* **Action item**:
Copy each line below in which the string "where" appears.

* **Listed entries**:

## Sn5Ge4Si3 (space group Cm)
N12 results
energy of formation: 0.16 eV per atom

## Al₂InGaPSb₃ (space group Amm2)
GGA-PBEsol results
energy of formation: -0.10 eV per atom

The point defect Ga_Mg (site 1 of 4) in tetragonal Mg9In2Al (space group P4/mmm, tetragonal) (1 in 36) was studied in LDA, where its DOS within ~0.4 eV of EF equals 0.392 states/eV per atom.
Within HISS, the neutral point defect Sb_As (site 2 of 2) in monoclinic InAl4As2Sb3 (space group Cm, monoclinic) (30-atom cell) is found to have a calculated widest band gap in the vicinity of the Fermi level of 1.745 eV and a calculated HOMO-LUMO energy gap ΔEHL of 1.745 eV.
orthorhombic VWIrRh5 (space group Amm2, orthorhombic) was studied in rVV10 (remark: doubtful: it includes the strain energy of another functional's geometry), where its ΔHf equals -0.31 eV per atom.
Within optB88-vdW, a neutral N interstitial in CaRh2 (space group Fd-3m) (24-atom cell, Ca-rich) (remark: doubtful: it includes the strain energy of another functional's geometry) is found to have an energy of formation of 0.29 eV.
LaNi6Si4 (space group P-6m2) was studied in TM, where its DOS within ~0.4 eV of EF equals 0.581 states/eV per atom.
Within PBEsol, the neutral point defect V_Ca in monoclinic Sr2CaSnTe4 (space group P2/m, monoclinic) (32-atom cell, from the pure elements) is found to have an energy of formation of 5.30 eV.
Within vdW-DF-cx, the (101) surface of tetragonal Sc3Ir2Ni (space group P4/mmm, tetragonal) (12.0 Å film) is found to have a work function φ of 2.69 eV.
Within rVV10, a 2D slab of diindium pentatelluride(II) (3 layers) is found to have a cleavage energy Ecl of 0.40 J/m².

{"formula": "Cu2Ga2SSe3", "sg": "C2", "xc": "AM05", "volume [Å³ per atom]": 21}
{"formula": "AgCdZn", "sg": "P-6m2", "xc": "LAK", "volume [Å³ per atom]": 19}
{"formula": "zinc-blende boron phosphide", "case": "-1.2% biaxial strain in the (111) plane", "xc": "PBEsol+D3(BJ)", "volume [Å³ per atom]": 11, "measured": "unstrained BP (F-43m): volume 11.68 Å³/atom (diffraction)"}
{"formula": "BaCu2GaS4", "sg": "I-42m", "xc": "r2SCAN", "volume [Å³ per atom]": 21}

* **Solution to this exercise**:
The point defect Ga_Mg (site 1 of 4) in tetragonal Mg9In2Al (space group P4/mmm, tetragonal) (1 in 36) was studied in LDA, where its DOS within ~0.4 eV of EF equals 0.392 states/eV per atom.
orthorhombic VWIrRh5 (space group Amm2, orthorhombic) was studied in rVV10 (remark: doubtful: it includes the strain energy of another functional's geometry), where its ΔHf equals -0.31 eV per atom.
LaNi6Si4 (space group P-6m2) was studied in TM, where its DOS within ~0.4 eV of EF equals 0.581 states/eV per atom.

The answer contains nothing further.